## What you will do
Which of the lines below contain the string "have"? Pull each one out of the data.

[Dataset entries]
....

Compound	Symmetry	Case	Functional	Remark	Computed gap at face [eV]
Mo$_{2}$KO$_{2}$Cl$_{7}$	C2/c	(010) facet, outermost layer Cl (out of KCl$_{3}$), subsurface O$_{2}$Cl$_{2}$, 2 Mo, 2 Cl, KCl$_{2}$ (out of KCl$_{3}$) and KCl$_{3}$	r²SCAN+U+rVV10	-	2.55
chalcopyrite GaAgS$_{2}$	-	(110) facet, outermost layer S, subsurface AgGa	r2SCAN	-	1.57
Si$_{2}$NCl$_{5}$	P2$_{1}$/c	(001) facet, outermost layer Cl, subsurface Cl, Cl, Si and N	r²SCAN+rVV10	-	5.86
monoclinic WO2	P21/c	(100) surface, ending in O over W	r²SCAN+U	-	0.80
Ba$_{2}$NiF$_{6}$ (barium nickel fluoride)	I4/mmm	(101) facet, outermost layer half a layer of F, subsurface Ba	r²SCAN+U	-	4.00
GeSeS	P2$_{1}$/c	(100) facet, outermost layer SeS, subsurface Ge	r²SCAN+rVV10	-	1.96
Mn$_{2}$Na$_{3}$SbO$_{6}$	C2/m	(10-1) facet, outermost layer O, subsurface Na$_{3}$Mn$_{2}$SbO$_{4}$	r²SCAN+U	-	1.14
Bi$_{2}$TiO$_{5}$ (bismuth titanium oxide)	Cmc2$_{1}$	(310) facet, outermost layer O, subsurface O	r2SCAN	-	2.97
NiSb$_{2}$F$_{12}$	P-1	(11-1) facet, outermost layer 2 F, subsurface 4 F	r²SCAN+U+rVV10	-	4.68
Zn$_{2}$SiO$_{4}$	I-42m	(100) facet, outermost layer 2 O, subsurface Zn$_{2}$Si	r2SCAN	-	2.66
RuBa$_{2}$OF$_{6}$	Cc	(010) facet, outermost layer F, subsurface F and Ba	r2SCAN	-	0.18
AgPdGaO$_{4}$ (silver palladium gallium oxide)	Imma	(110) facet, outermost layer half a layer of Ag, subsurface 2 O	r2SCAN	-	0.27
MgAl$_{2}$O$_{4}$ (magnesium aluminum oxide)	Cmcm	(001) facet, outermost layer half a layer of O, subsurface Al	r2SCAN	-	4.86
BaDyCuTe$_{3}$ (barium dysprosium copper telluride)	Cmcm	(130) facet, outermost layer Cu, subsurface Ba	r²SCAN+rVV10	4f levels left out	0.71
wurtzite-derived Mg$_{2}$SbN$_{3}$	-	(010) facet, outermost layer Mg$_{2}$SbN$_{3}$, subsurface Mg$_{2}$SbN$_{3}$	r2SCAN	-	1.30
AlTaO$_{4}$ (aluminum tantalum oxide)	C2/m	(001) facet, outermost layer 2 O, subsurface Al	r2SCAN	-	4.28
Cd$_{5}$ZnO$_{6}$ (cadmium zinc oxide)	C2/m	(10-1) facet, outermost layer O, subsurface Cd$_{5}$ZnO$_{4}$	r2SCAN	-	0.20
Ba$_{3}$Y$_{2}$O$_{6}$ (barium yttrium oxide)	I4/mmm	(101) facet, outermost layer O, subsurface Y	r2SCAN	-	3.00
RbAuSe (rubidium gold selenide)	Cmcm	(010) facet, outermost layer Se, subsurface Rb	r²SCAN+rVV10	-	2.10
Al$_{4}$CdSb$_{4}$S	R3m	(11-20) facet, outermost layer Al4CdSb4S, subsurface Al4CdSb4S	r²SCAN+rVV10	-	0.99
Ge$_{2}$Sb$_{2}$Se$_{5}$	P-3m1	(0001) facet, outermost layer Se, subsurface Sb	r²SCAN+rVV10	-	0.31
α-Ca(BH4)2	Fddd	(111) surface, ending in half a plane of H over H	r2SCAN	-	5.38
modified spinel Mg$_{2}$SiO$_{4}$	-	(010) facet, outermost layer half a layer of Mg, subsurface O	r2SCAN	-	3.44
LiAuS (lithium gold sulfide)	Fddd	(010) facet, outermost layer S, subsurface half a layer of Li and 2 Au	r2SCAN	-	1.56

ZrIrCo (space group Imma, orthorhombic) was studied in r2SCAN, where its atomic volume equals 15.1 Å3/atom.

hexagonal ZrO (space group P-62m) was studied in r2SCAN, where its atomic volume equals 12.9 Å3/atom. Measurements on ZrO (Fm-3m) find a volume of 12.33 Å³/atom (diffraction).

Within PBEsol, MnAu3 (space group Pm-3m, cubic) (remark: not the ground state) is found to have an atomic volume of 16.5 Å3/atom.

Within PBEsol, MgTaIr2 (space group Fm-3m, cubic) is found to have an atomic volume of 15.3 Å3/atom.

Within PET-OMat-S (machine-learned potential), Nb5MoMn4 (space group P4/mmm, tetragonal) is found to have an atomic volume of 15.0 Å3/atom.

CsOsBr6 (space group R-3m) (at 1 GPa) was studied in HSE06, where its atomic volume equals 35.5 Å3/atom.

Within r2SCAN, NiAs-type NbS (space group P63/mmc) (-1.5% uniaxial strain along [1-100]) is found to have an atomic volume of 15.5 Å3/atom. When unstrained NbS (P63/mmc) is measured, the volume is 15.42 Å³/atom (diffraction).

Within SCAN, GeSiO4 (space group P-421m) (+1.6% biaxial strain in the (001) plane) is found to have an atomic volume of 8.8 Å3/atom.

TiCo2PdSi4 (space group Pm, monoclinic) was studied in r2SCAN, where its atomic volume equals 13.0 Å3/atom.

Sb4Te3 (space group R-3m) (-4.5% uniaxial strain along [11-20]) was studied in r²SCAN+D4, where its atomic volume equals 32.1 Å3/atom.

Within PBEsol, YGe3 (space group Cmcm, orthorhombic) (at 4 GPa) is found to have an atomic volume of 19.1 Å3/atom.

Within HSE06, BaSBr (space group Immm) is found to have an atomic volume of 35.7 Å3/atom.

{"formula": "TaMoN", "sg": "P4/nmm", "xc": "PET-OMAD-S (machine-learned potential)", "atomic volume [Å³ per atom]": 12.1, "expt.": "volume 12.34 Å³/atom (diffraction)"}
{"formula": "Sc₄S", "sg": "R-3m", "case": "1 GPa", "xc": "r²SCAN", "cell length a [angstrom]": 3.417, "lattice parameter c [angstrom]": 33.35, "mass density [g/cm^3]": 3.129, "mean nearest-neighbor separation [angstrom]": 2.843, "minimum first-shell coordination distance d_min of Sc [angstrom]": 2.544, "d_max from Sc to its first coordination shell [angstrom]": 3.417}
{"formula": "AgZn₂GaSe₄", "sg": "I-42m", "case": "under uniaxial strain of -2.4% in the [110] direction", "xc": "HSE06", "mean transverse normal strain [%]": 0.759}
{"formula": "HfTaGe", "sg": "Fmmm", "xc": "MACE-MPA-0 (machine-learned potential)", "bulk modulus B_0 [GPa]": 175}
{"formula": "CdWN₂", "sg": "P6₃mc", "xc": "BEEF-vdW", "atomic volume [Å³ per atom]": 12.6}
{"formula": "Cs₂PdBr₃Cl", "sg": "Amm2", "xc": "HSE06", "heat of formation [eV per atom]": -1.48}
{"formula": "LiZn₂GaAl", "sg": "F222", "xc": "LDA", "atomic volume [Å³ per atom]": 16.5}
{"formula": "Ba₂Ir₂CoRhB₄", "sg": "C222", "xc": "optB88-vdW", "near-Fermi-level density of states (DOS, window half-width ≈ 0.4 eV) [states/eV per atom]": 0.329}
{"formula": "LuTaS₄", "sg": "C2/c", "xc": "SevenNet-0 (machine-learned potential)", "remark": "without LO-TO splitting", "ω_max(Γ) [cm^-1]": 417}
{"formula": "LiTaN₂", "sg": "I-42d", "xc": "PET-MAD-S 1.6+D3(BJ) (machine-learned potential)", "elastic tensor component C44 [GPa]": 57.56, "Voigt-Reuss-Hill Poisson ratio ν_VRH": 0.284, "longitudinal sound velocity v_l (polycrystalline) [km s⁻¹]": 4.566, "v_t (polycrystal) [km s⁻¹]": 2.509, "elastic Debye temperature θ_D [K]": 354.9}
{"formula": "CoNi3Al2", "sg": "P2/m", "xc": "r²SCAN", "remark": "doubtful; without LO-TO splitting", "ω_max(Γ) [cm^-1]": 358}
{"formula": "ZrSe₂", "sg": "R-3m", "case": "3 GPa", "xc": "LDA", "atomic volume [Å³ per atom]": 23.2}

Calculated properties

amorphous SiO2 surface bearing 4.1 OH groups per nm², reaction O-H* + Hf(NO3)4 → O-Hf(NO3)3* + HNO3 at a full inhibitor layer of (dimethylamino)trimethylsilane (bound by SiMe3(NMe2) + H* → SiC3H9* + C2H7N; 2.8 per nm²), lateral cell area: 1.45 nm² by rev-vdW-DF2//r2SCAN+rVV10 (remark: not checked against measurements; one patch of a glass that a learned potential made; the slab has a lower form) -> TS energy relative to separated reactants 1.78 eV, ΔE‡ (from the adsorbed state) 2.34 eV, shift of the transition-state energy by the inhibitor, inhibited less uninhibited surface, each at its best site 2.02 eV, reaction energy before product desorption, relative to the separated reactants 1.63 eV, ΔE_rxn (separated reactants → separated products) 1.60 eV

....

## Answer box
Within PBEsol, MnAu3 (space group Pm-3m, cubic) (remark: not the ground state) is found to have an atomic volume of 16.5 Å3/atom.
Within PBEsol, MgTaIr2 (space group Fm-3m, cubic) is found to have an atomic volume of 15.3 Å3/atom.
Within PET-OMat-S (machine-learned potential), Nb5MoMn4 (space group P4/mmm, tetragonal) is found to have an atomic volume of 15.0 Å3/atom.
Within r2SCAN, NiAs-type NbS (space group P63/mmc) (-1.5% uniaxial strain along [1-100]) is found to have an atomic volume of 15.5 Å3/atom. When unstrained NbS (P63/mmc) is measured, the volume is 15.42 Å³/atom (diffraction).
Within SCAN, GeSiO4 (space group P-421m) (+1.6% biaxial strain in the (001) plane) is found to have an atomic volume of 8.8 Å3/atom.
Within PBEsol, YGe3 (space group Cmcm, orthorhombic) (at 4 GPa) is found to have an atomic volume of 19.1 Å3/atom.
Within HSE06, BaSBr (space group Immm) is found to have an atomic volume of 35.7 Å3/atom.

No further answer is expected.